INDEPENDENT NEWS

Sharples: Young Offenders Serious Crimes Bill

Published: Thu 30 Mar 2006 09:49 AM
Young Offenders Serious Crimes Bill
Dr Pita Sharples
Wednesday 29 March
Mr Speaker - after an hour of family conferencing, I stood before this hardened offender - with a rap sheet as long as your arm. He was angry, violent and unrepentant, and I said "don't you care about what you've done!".
He shouted "Go to hell". Then in a flash of inspiration I said - "What about your mother?".
At this point, his mother rushed forward and began hitting her son with her umbrella - tears rolling down her face, saying "You shame me, all your life, you shame me - I pray for you - you let me down!"
He stood bolt upright - this adult man began to cry "I'm sorry Mum" - I'm sorry Mum - those were the words that began his rehabilitation and healing - to go on to lead a productive life within society after three terms in prison and convictions for twenty-five offences.
Restorative Justice can work.
This Maori Tribunal Restorative Justice Programme began some thirty years ago - by chance the local school Principal rang up and said "another six of your kids is in trouble - stole from the dairy and pinched a Pakeha kids coat. "Are you going to do something about this or should I ring the Police?". No, no, I said - we'll handle it.
So, without knowing what we were doing, we called a hui - for all six kids, their parents, the victims (family of the stolen coat), the dairy owner. We all gathered - had a prayer to open, then the customary Maori greetings to the parents and families. And then sat the six kids up front and each of us had a turn talking to them.
"Jimmy, what are you doing - last year haka leader. Now your a thief!", and so on. Hard words, kind words. At the end we gave the parents a cup of tea and decided that the kids should work up at the pensioner village for four Saturday mornings - supervised by us.
It worked that first time, the second, then third - then the school's started sending cases to us, then the Police, then Judge Mick Brown heard of it and he started referring cases from the court.
The family conferences worked because the offenders were made to be responsible to the members of their own community, because they admitted guilt - had remorse.
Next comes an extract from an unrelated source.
9}}, "+4": {"is_settled": false, "nearest_atoms_Å": {"N": [1.73, 1.73, 1.79], "Al": [2.46]}, "guest_off_its_site_Å": 1.92, "largest_move_of_a_host_atom_Å": 2.1, "the_cell's_moment_μB": 1, "moment_on_the_guest_μB": 0.14, "highest_filled_orbital": {"eV": 2.45, "percent_on_the_guest": 14}, "lowest_empty_orbital": {"eV": 4.31, "percent_on_the_guest": 10}}, "0": {"is_settled": false, "nearest_atoms_Å": {"Al": [2.44, 2.48, 2.5, 2.52]}, "guest_off_its_site_Å": 0.24, "largest_move_of_a_host_atom_Å": 0.66, "the_cell's_moment_μB": 1, "moment_on_the_guest_μB": 0.41, "highest_filled_orbital": {"eV": 1.01, "percent_on_the_guest": 37}, "lowest_empty_orbital": {"eV": 3.05, "percent_on_the_guest": 39}}, "-1": {"is_settled": false, "nearest_atoms_Å": {"Al": [2.38, 2.38, 2.42, 2.47]}, "guest_off_its_site_Å": 0.16, "largest_move_of_a_host_atom_Å": 0.56, "the_cell's_moment_μB": 0, "highest_filled_orbital": {"eV": 1.41, "percent_on_the_guest": 38}, "lowest_empty_orbital": {"eV": 5.16, "percent_on_the_guest": 1}}}}}, "structure": {"host": {"relaxed_in": "r²SCAN", "relaxed_by": "our DFT code", "cell": {"a": 11.845, "b": 3.271, "c": 5.736, "beta": 118.34}, "sites": [["Y", "2a", 0, 0, 0], ["Al", "2a", 0.2359, 0, 0.8852], ["Al", "2a", 0.4979, 0, 0.4855], ["Al", "2a", 0.7508, 0, 0.414], ["N", "2a", 0.053, 0, 0.6809], ["N", "2a", 0.3036, 0, 0.2896], ["N", "2a", 0.5731, 0, 0.2669], ["N", "2a", 0.7878, 0, 0.784]], "starting_structure": "an ordered model of a disordered alloy, made by putting other elements into a structure from the Materials Project or the Crystallography Open Database and relaxing it with the learned potential PET-OMat"}, "defect_in_r²SCAN": {"supercell_vectors_Å": [[0.0, -9.812, 0.0], [9.133, 0.0, 5.029], [-8.634, -4.906, 5.067]], "the_16_nearest_atoms_from_the_guest_by_charge_Å": {"+5, not settled": [["N", -0.79, -1.36, 0.71], ["N", -0.77, 1.37, 0.71], ["N", 0.13, 0.0, -1.78], ["Al", 1.1, -1.75, 1.65], ["Al", 2.02, 0.0, -1.72], ["Al", 1.1, 1.76, 1.66], ["Y", -2.95, 0.0, 0.53], ["Al", -1.5, -1.67, 2.4], ["Al", -1.5, 1.68, 2.4], ["Y", -1.31, -3.15, -0.5], ["Y", -1.31, 3.15, -0.5], ["Al", 0.03, 1.67, -3.03], ["Al", 0.03, -1.67, -3.04], ["N", -2.15, 0.0, 2.89], ["N", 2.81, -1.67, -1.75], ["N", 2.81, 1.68, -1.74]], "+4, not settled": [["N", -0.75, -1.34, 0.8], ["N", -0.75, 1.35, 0.8], ["N", 0.06, 0.0, -1.8], ["Al", 1.98, 0.0, -1.42], ["Al", 1.15, -1.63, 1.78], ["Al", 1.15, 1.64, 1.78], ["Y", -2.92, 0.0, 0.66], ["Al", -1.46, -1.67, 2.5], ["Al", -1.46, 1.67, 2.49], ["Al", 0.05, 1.65, -2.95], ["Al", 0.05, -1.65, -2.96], ["Y", -1.26, -3.14, -0.39], ["Y", -1.26, 3.14, -0.39], ["N", 2.82, 1.67, -1.62], ["N", 2.82, -1.66, -1.62], ["N", -2.12, 0.0, 3.01]], "+2, not settled": [["N", 1.74, -0.01, -0.13], ["Al", -0.03, 0.0, -2.43], ["Al", -1.38, 1.88, 0.87], ["Al", -1.38, -1.88, 0.87], ["Al", 2.29, 0.0, 1.6], ["Y", -2.92, -0.01, -1.27], ["N", 0.91, 1.66, -2.62], ["N", 0.91, -1.66, -2.62], ["N", -0.26, 3.3, 0.14],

It worked because the parents and loved ones were there - and official departments were absent or at a minimum.
Judge Brown used these experiences when he designed the Family Group Conferences for our courts. Then Australia adopted them.
Mr Speaker, the Maori Party can not support a Bill that sends twelve year olds to prison.
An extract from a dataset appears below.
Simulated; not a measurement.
{"formula": "ScRuPdGa", "space_group": "F-43m", "property": "Mössbauer parameters", "of": {"nucleus": "99Ru"}, "method": {"name": "r²SCAN", "program": "dft", "known_error": "In our tests its isomer shifts missed 11 measured ones by 0.06 mm/s on average, of a range of 1.9."}, "notes": ["The parameters are for atoms at rest. Velocities are for the γ ray of 89.4 keV.", "The isomer shift is against Ru metal, from the density at the nucleus by a straight line that is fitted to the measured shifts of 11 sites. Four of those are complex ions, which we calculated in salts of our own choice."], "structure": {"cell": {"a": 6.231}, "sites": [["Sc", "4a", 0, 0, 0], ["Ru", "4c", 0.25, 0.25, 0.25], ["Pd", "4d", 0.75, 0.75, 0.75], ["Ga", "4b", 0.5, 0.5, 0.5]], "relaxed_in": "r²SCAN", "starting_structure": "a calculated one from the Open Quantum Materials Database"}, "values": {"sites": {"Ru": {"isomer_shift_mm_per_s": -0.57, "quadrupole_coupling_mm_per_s": 0}}}, "ground_state": {"method": "r²SCAN", "program": "dft", "energy_above_hull_meV_per_atom": 0, "magnetic_order": "none"}, "notes_on_the_results": {"notes": ["By Löwdin's projections, Ru's d orbitals hold 7.63 electrons. These counts move charge from anions to cations, so they compare only between sites with like neighbours, and to about 0.03 electron."]}, "run_times": {"this_property": ["r²SCAN single point with electric field gradients, 2 runs (4 atoms): 20 s (19×19×19 k-mesh) and 32 s (25×25×25 k-mesh) on 4 vCPUs (AMD EPYC).", "r²SCAN single point (4 atoms, 15×15×15 k-mesh): 15 s on 4 vCPUs (AMD EPYC).", "Together these used 4.5 vCPU-minutes."]}}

Mr Speaker, I have spent much time in my life - working with those behind bars. Youth institutions, Men's prisons, Women's prisons, Maximum security, Medium security, old and new, and with D Block inmates.
I have been part of several initiatives, which have set up programmes for rehab and for learning etc - many of these are still running today!
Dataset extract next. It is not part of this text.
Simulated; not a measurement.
{"material": "amorphous Si₀.₈Ba₀.₂O₁.₈ on 4H-SiC", "family": "amorphous insulators on GaN and silicon carbide", "design": {"channel": "4H-SiC", "host": "Si", "guest": "Ba", "share": 0.2, "nitrogen": 0}, "what": "one cell of amorphous Si₀.₈Ba₀.₂O₁.₈", "formula": "Ba8O72Si32", "method": "Quenched from the melt with the learned potential PET-MAD, which also gave the vibrations, and relaxed with its cell in r²SCAN (our DFT code). The gap with vibrations is from one snapshot, so its difference from the gap at rest is noisy. A gap is at Γ. It passes over one filled level for every 20 anions, and up to as many empty ones that are spread over fewer than ten atoms. The optical permittivity is from r²SCAN in VASP.", "check_against_measurements": {"summary": "Barriers for holes were compared with 18 photoemission values from three groups, mostly of simple oxides on GaN. A change of insulator within one group's values was 0.63 eV off, against 1.03 eV for predicting no change, but among the metal oxides alone it was hardly better than predicting no change. Barriers for electrons failed the same check (1.6 eV off, no better than no change), and oxynitrides, the interface's own dipole and the other properties are unchecked.", "properties": {"barrier for holes": {"bar": "missed, with an error in a change of 0.63 eV, where 0.5 was allowed and predicting no change gives 1.03", "least_change_taken_as_resolved": "0.65 eV"}}, "failed": {"barrier for electrons": "an error in a change of 1.63 eV, against a bar of 0.50 and 1.60 for predicting no change"}}, "known_limit": "Against 12 measured cases on GaN and SiC, ten of this method's conduction edges were within about 0.8 eV, as often high as low. MgO's was about 3 eV too low, and that of an oxide of Al and Ti 1.5 eV too high. So a change in the barrier for electrons between insulators was no better than predicting none.", "caveats": ["By our own rule, a cell is partly crystallised if its cations' strongest Bragg peak is over half a perfect crystal's. Glassy ones have 0.15 to 0.4 of it, and some lie between.", "The hybrid's gaps of these glasses can miss those of real films by about 2 eV either way. Silica's is 9.9 eV against a measured 8.9 (Afanas'ev and Stesmans, 2000), and MgO's barriers on GaN are 2.3 eV for holes and 0.1 for electrons, against a measured 1.2 and 2.8 (Supardan and colleagues, 2019)."], "quench_ps": 14.1, "partly_crystallised": false, "density_g_cm3": 2.879, "optical_permittivity_zz": 2.294, "gap_ev": {"r2scan": 4.871, "hse06": 5.834, "dielectric_dependent_pbe0": 8.354, "dielectric_dependent_pbe0_with_vibrations": 7.752}, "cations": {"Ba": {"anions_around": 5.75, "median_bond_angstrom": 2.79}, "Si": {"anions_around": 4.031, "median_bond_angstrom": 1.631}}, "largest_force_left_ev_angstrom": 0.046, "structure_from_learned_potential": {"lattice_angstrom": [[12.161, 0.0, 0.0], [0.0, 12.161, 0.0], [0.0, 0.0, 12.161]], "sites_fractional": [["O", 0.4922, 0.7652, 0.3375], ["O", 0.7838, 0.059, 0.1942], ["O", 0.0973, 0.0427, 0.6377], ["Si", 0.1062, 0.7279, 0.2019], ["Si", 0.1678, 0.1923, 0.9345], ["O", 0.34, 0.5025, 0.5803], ["O", 0.1924, 0.1359, 0.3571], ["Si", 0.2181, 0.7022, 0.3616], ["Si", 0.4983, 0.4387, 0.2821], ["O", 0.3603, 0.0135, 0.0017], ["Ba", 0.7583, 0.2005, 0.5039], ["O", 0.3009, 0.7738, 0.4387], ["O", 0.5065, 0.1689, 0.9864], ["Si", 0.8146, 0.8953, 0.4833], ["Si", 0.4115, 0.8488, 0.4052], ["Si", 0.5861, 0.9577, 0.5151], ["Si", 0.4919, 0.7027, 0.0029], ["O", 0.0949, 0.2567, 0.672], ["Si", 0.5707, 0.513, 0.8932], ["O", 0.2938, 0.1571, 0.6496], ["O", 0.0956, 0.6756, 0.8201], ["O", 0.5758, 0.4731, 0.7671], ["Si", 0.6736, 0.2599, 0.24], ["Si", 0.3852, 0.1448, 0.0391], ["O", 0.9961, 0.0857, 0.4513], ["O", 0.9271, 0.0574, 0.0339], ["O", 0.5498, 0.422, 0.568], ["Ba", 0.3848, 0.774, 0.7088], ["O", 0.8619, 0.561, 0.4712], ["O", 0.2731, 0.4784, 0.0294], ["O", 0.8507, 0.6742, 0.9291], ["O", 0.9112, 0.9342, 0.5665], ["O", 0.6966, 0.887, 0.5498], ["O", 0.6538, 0.2711, 0.1114], ["O", 0.1262, 0.1209, 0.0456], ["Si", 0.8145, 0.6612, 0.3971], ["Si", 0.8725, 0.5214, 0.5984], ["O", 0.0824, 0.2882, 0.9205], ["O", 0.4291, 0.4192, 0.1732], ["O", 0.4231, 0.4259, 0.3946], ["O", 0.0026, 0.2608, 0.3423], ["Si", 0.9763, 0.0522, 0.58], ["O", 0.9499, 0.6105, 0.6608], ["O", 0.8946, 0.1351, 0.6402], ["O", 0.0886, 0.8247, 0.1179], ["O", 0.654, 0.2845, 0.8853], ["Si", 0.1719, 0.1427, 0.6923], ["Si", 0.6424, 0.8782, 0.0741], ["O", 0.8485, 0.6348, 0.2716], ["O", 0.5178, 0.6411, 0.8848], ["Si", 0.6329, 0.2157, 0.9912], ["O", 0.2194, 0.5798, 0.4132], ["O", 0.635, 0.9208, 0.1992], ["O", 0.8784, 0.4595, 0.8764], ["O", 0.1677, 0.6276, 0.6185], ["Ba", 0.4831, 0.1675, 0.7457], ["Si", 0.0636, 0.1401, 0.3511], ["O", 0.5889, 0.9756, 0.3839], ["Ba", 0.2339, 0.975, 0.1896], ["O", 0.4371, 0.6153, 0.0836], ["O", 0.7258, 0.1154, 0.9877], ["Si", 0.3964, 0.4873, 0.06], ["O", 0.6417, 0.1449, 0.3008], ["O", 0.3685, 0.9524, 0.3424], ["O", 0.7909, 0.981, 0.3814], ["O", 0.0349, 0.6203, 0.1627], ["O", 0.9359, 0.4002, 0.6073], ["O", 0.4082, 0.8027, 0.9678], ["O", 0.747, 0.5098, 0.6407], ["O", 0.0925, 0.4691, 0.7379], ["Si", 0.0673, 0.38, 0.6393], ["Si", 0.7983, 0.0366, 0.0663], ["Si", 0.688, 0.0104, 0.2903], ["Si", 0.0102, 0.1306, 0.111], ["O", 0.5646, 0.947, 0.9904], ["O", 0.2405, 0.6994, 0.2273], ["Ba", 0.3955, 0.1576, 0.3803], ["Si", 0.4523, 0.489, 0.5097], ["O", 0.2985, 0.215, 0.9625], ["Ba", 0.8591, 0.262, 0.8226], ["O", 0.592, 0.346, 0.3018], ["Si", 0.4433, 0.9307, 0.9367], ["O", 0.798, 0.2942, 0.2776], ["O", 0.4939, 0.6139, 0.4871], ["O", 0.4824, 0.4431, 0.9639], ["Ba", 0.9763, 0.8208, 0.9306], ["Si", 0.5568, 0.6566, 0.3753], ["O", 0.6905, 0.302, 0.6675], ["Si", 0.9275, 0.3135, 0.2473], ["O", 0.5747, 0.0721, 0.5776], ["O", 0.9581, 0.2535, 0.1302], ["O", 0.1654, 0.1143, 0.825], ["O", 0.6027, 0.7521, 0.0607], ["O", 0.5515, 0.5601, 0.2847], ["O", 0.6851, 0.5266, 0.9549], ["O", 0.44, 0.9442, 0.8063], ["Si", 0.2163, 0.5325, 0.5366], ["O", 0.8581, 0.5225, 0.081], ["O", 0.1411, 0.4233, 0.5364], ["O", 0.9547, 0.4424, 0.2484], ["Si", 0.9192, 0.5572, 0.1911], ["Si", 0.6459, 0.4238, 0.6654], ["Ba", 0.0851, 0.486, 0.9675], ["O", 0.4731, 0.876, 0.5267], ["O", 0.769, 0.9082, 0.0344], ["O", 0.0924, 0.7499, 0.3388], ["Si", 0.0731, 0.6035, 0.7157], ["O", 0.8586, 0.7785, 0.4377], ["O", 0.6829, 0.674, 0.4055], ["O", 0.3723, 0.1509, 0.1675], ["O", 0.0302, 0.0775, 0.2319], ["Si", 0.8182, 0.5495, 0.9507]]}, "structure_after_r2scan": {"lattice_angstrom": [[11.987, 0.175, -0.158], [0.175, 12.61, -0.421], [-0.158, -0.421, 12.035]], "sites_fractional": [["O", 0.4953, 0.7597, 0.3406], ["O", 0.7752, 0.0603, 0.1895], ["O", 0.0968, 0.0643, 0.6169], ["Si", 0.105, 0.7156, 0.2184], ["Si", 0.1656, 0.191, 0.9304], ["O", 0.3596, 0.4988, 0.5803], ["O", 0.1837, 0.1084, 0.3673], ["Si", 0.2227, 0.698, 0.3777], ["Si", 0.5126, 0.4417, 0.271], ["O", 0.3491, 0.0111, 0.0043], ["Ba", 0.7339, 0.2066, 0.5144], ["O", 0.3099, 0.7714, 0.4538], ["O", 0.5006, 0.1547, 0.0145], ["Si", 0.8195, 0.9043, 0.4692], ["Si", 0.4128, 0.8445, 0.4101], ["Si", 0.5881, 0.9688, 0.5189], ["Si", 0.4797, 0.7072, 0.0148], ["O", 0.0969, 0.2689, 0.663], ["Si", 0.5641, 0.5301, 0.8838], ["O", 0.2951, 0.1664, 0.6239], ["O", 0.1051, 0.6686, 0.8457], ["O", 0.5762, 0.5023, 0.7517], ["Si", 0.6837, 0.2562, 0.2369], ["Si", 0.3754, 0.1357, 0.0567], ["O", 0.9722, 0.1167, 0.4402], ["O", 0.919, 0.0397, 0.0278], ["O", 0.5748, 0.431, 0.5495], ["Ba", 0.4042, 0.7454, 0.6895], ["O", 0.8779, 0.5787, 0.4757], ["O", 0.2738, 0.4738, 0.031], ["O", 0.8412, 0.6703, 0.9271], ["O", 0.9231, 0.951, 0.5435], ["O", 0.7065, 0.9049, 0.5434], ["O", 0.6713, 0.2599, 0.1046], ["O", 0.1145, 0.1103, 0.0223], ["Si", 0.8187, 0.6668, 0.4012], ["Si", 0.8842, 0.5357, 0.5997], ["O", 0.0775, 0.2845, 0.9205], ["O", 0.4524, 0.422, 0.153], ["O", 0.4323, 0.4341, 0.3797], ["O", 0.0293, 0.2658, 0.322], ["Si", 0.9705, 0.071, 0.5656], ["O", 0.9653, 0.6172, 0.6717], ["O", 0.8855, 0.1426, 0.6398], ["O", 0.0818, 0.8061, 0.1366], ["O", 0.627, 0.2482, 0.8776], ["Si", 0.1748, 0.1582, 0.6739], ["Si", 0.6307, 0.8776, 0.0758], ["O", 0.8407, 0.626, 0.2737], ["O", 0.5089, 0.654, 0.889], ["Si", 0.6251, 0.1949, 0.9912], ["O", 0.2274, 0.5829, 0.4289], ["O", 0.6163, 0.9368, 0.1975], ["O", 0.8743, 0.4607, 0.8663], ["O", 0.1887, 0.6212, 0.6421], ["Ba", 0.454, 0.1364, 0.7686], ["Si", 0.0589, 0.1409, 0.344], ["O", 0.5867, 0.0033, 0.3917], ["Ba", 0.2287, 0.9617, 0.1891], ["O", 0.433, 0.6159, 0.0841], ["O", 0.7143, 0.0926, 0.9783], ["Si", 0.4002, 0.4905, 0.0506], ["O", 0.6397, 0.1545, 0.2993], ["O", 0.3631, 0.9386, 0.3455], ["O", 0.7887, 0.977, 0.3657], ["O", 0.0362, 0.6081, 0.1794], ["O", 0.9452, 0.4166, 0.5969], ["O", 0.3892, 0.8042, 0.994], ["O", 0.7563, 0.5326, 0.6382], ["O", 0.1024, 0.4717, 0.7441], ["Si", 0.0742, 0.3892, 0.6364], ["Si", 0.7895, 0.0247, 0.0619], ["Si", 0.6811, 0.0215, 0.2879], ["Si", 0.0036, 0.122, 0.0969], ["O", 0.5532, 0.9317, 0.9816], ["O", 0.2422, 0.6874, 0.2423], ["Ba", 0.3831, 0.144, 0.4037], ["Si", 0.4667, 0.4917, 0.5001], ["O", 0.2932, 0.2094, 0.9802], ["Ba", 0.8494, 0.2641, 0.8297], ["O", 0.6094, 0.3539, 0.2928], ["Si", 0.4237, 0.9163, 0.9411], ["O", 0.8103, 0.2816, 0.2834], ["O", 0.4964, 0.6161, 0.4877], ["O", 0.4752, 0.4579, 0.9394], ["Ba", 0.97, 0.8073, 0.9451], ["Si", 0.5618, 0.6557, 0.3792], ["O", 0.7135, 0.3337, 0.6775], ["Si", 0.9331, 0.3082, 0.2392], ["O", 0.5679, 0.0742, 0.5974], ["O", 0.9486, 0.2419, 0.1169], ["O", 0.1874, 0.1321, 0.8064], ["O", 0.5928, 0.7557, 0.0747], ["O", 0.5632, 0.5596, 0.2845], ["O", 0.6798, 0.5297, 0.951], ["O", 0.4115, 0.9137, 0.8093], ["Si", 0.2302, 0.5306, 0.5467], ["O", 0.8602, 0.5257, 0.0737], ["O", 0.156, 0.4263, 0.5403], ["O", 0.9469, 0.4341, 0.2375], ["Si", 0.917, 0.5502, 0.1926], ["Si", 0.6608, 0.4467, 0.6602], ["Ba", 0.0828, 0.4804, 0.9716], ["O", 0.4843, 0.882, 0.5263], ["O", 0.7598, 0.8982, 0.039], ["O", 0.0937, 0.743, 0.3574], ["Si", 0.0879, 0.6023, 0.7326], ["O", 0.8608, 0.7852, 0.4288], ["O", 0.6864, 0.6774, 0.4215], ["O", 0.3559, 0.1394, 0.185], ["O", 0.0282, 0.0781, 0.2191], ["Si", 0.8144, 0.5508, 0.945]]}, "run_times": ["r²SCAN and HSE06 on the channel's crystal in our DFT code (8 atoms): 8 s on 16 vCPUs (Intel Xeon).", "melt, quench and vibrations of the glass with PET-MAD, 6 runs (112 atoms): 2,638 to 3,218 s each on 4 vCPUs (AMD EPYC).", "r²SCAN relaxation of the glass in our DFT code, 6 runs (112 atoms): 131 to 828 s each on 16 vCPUs (AMD EPYC, Intel Xeon).", "levels of the glass in our DFT code, once with HSE06 and twice with dielectric-dependent PBE0, 6 runs (112 atoms): 359 to 433 s each on 16 vCPUs (AMD EPYC).", "melt and quench of the insulator on the channel with PET-MAD, 10 runs (278 atoms): 1,139 to 3,439 s each on 16 vCPUs (AMD EPYC, Intel Xeon).", "r²SCAN relaxation of the stack in our DFT code, 10 runs (374 atoms): 170 to 473 s each on 16 vCPUs (Intel Xeon)."]}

Mr Speaker, prisons do not work. They do not rehabilitate. There are alternatives which I intend to talk to at length at some later opportunity - but to say here that the culture of our prisons directly conflicts with programmes of healing, of rehabilitation.
There exists, in Men's prisons a set of relationships which dominates every inmates activities, especially at times conflict or incidents. Nobody is outside of this matrix. In women's prisons - the structure is even more rigid - with the mother or 'King Pin' and her attendants ruling the roost and governing behaviour amongst all inmates.
Mr Speaker, the Maori Party has no interest in the industry of creating schools for baby crims; of teaching our teenagers how to incite terror within their communities; of adding further to the painful programme of punishment this Government seeks to hand out.
We believe in the potential for good.
We believe whanau are best able to determine their own solutions.
We are committed to a system based on justice that heals rather than justice that hammers. A system which must celebrate and actively engage all members in the pursuit of collectively owning the people and the problems daily life can bring.
In thinking through the implications of a children's prison - it would seem that jail for twelve year olds will just create schools of crime, where young, fertile minds are exploited, where the rules and rigid roles of the game are used as a training programme for crime.
The Maori Party says this system is wrong. This Bill is wrong. It is, as Children's Commissioner Cindy Kiro stated, 'knee-jerk law-marking".
Instead of looking to target the people that Ron Mark describes as 'young thugs who bash people on the street'; we must look to ways to reduce offending, to rehabilitate youth - not set them on a life of crime.
The Maori Party believes that the Family Group Conference may need a review - but that with the correct persons present, it is still a positive plan for saving young people and for safeguarding our communities.
For these reasons, the Maori Party will oppose the Youth Offenders Serious Offending Bill.